Work to complete. According to the article about Jeff Dean's farming, in what year did he become certified organic?

Text segment.

Jeff Dean is not a dairy farmer; he’s really a grain farmer who happens to have a dairy operation. At least, that’s how Jeff thinks of himself, because he says he didn’t intend to enter the dairy business at all.

Jeff grew up on a conventional farm, on the same land he farms now. His parents still live on the farm, near the milking operation about four miles from Jeff's house. Out of high school, Jeff went to college and continued farming the family’s land conventionally for about ten years.

Then, in the late 1980s, northern Ohio was hit with a severe drought that threatened many farmers' livelihoods. Jeff had been looking into alternative crops, but the drought convinced him. Jeff joined OEFFA in 1991 and became certified organic in 1993.

Jeff started by raising conventional food-grade tofu soybeans for a small premium, but he found it hard to meet the crop's strict quality standards. When he heard that organic soybeans commanded a higher market price, he decided to convert. To learn more, Jeff called other farmers for information about growing organic beans and attended farm tours coordinated by OEFFA, Innovative Farmers of Ohio and Iowa's Grassland Council. OEFFA members Rex Spray and Dean McIlvaine, who also grow organic soybeans, became important mentors to Jeff. Rex, for example, shared his expertise on the art of organic crop rotation.

Provided information.
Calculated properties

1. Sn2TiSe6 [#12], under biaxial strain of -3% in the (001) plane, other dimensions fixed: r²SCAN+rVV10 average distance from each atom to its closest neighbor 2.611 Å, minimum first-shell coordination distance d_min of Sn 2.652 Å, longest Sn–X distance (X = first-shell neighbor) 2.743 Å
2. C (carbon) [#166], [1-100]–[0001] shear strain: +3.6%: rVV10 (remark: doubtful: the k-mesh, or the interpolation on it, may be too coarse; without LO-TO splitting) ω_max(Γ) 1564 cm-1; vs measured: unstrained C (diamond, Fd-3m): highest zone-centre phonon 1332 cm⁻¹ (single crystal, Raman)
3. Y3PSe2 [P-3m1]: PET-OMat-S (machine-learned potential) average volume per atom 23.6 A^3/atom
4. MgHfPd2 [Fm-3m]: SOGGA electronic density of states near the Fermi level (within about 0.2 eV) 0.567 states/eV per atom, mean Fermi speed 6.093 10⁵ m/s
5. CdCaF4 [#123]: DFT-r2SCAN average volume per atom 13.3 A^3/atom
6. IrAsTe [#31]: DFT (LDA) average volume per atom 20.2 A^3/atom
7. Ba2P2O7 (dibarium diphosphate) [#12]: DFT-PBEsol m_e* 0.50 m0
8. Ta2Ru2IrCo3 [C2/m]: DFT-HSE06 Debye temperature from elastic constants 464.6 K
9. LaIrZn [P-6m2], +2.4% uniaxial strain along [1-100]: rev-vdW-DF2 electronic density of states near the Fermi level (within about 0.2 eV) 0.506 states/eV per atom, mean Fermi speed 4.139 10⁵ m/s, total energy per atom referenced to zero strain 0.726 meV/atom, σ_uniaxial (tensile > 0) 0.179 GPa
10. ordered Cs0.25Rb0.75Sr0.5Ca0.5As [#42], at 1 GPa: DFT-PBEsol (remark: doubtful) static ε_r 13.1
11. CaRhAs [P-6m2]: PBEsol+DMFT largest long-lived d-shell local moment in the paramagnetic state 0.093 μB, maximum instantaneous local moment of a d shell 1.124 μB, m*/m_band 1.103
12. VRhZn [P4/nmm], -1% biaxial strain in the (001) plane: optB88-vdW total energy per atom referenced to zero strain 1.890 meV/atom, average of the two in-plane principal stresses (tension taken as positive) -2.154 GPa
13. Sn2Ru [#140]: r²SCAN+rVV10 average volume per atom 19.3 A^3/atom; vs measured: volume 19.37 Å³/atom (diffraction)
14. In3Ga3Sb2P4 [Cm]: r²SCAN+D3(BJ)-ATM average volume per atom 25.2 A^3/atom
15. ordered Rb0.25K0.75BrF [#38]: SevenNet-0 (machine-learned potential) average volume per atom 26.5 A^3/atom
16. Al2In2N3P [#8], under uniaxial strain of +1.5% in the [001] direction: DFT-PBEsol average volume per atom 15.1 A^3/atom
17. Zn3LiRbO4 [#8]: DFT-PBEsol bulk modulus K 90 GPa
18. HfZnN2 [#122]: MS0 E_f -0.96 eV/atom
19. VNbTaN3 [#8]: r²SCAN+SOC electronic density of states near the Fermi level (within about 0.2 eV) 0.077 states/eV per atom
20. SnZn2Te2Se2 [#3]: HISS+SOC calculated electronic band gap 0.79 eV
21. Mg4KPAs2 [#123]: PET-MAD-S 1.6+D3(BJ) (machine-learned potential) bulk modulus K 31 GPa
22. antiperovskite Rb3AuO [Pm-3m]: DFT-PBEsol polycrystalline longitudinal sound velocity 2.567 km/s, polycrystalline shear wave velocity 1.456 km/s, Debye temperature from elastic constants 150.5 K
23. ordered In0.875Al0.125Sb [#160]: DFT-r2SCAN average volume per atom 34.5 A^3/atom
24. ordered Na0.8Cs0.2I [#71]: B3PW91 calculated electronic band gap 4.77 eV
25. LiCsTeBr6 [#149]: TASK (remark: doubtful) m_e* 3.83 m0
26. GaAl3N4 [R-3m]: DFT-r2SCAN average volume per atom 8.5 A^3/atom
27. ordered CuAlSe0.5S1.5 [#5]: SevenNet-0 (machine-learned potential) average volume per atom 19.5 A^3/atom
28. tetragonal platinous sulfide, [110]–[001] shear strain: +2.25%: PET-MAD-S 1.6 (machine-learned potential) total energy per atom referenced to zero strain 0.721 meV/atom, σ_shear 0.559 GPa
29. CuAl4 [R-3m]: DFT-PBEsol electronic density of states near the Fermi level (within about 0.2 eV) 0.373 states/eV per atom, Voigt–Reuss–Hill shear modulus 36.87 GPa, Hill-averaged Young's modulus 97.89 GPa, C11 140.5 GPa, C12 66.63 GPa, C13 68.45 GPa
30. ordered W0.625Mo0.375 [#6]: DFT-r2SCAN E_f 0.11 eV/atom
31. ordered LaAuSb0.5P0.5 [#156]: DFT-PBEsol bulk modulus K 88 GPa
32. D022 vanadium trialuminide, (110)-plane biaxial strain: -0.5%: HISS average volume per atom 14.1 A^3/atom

Written response. Jeff Dean became certified organic in 1993.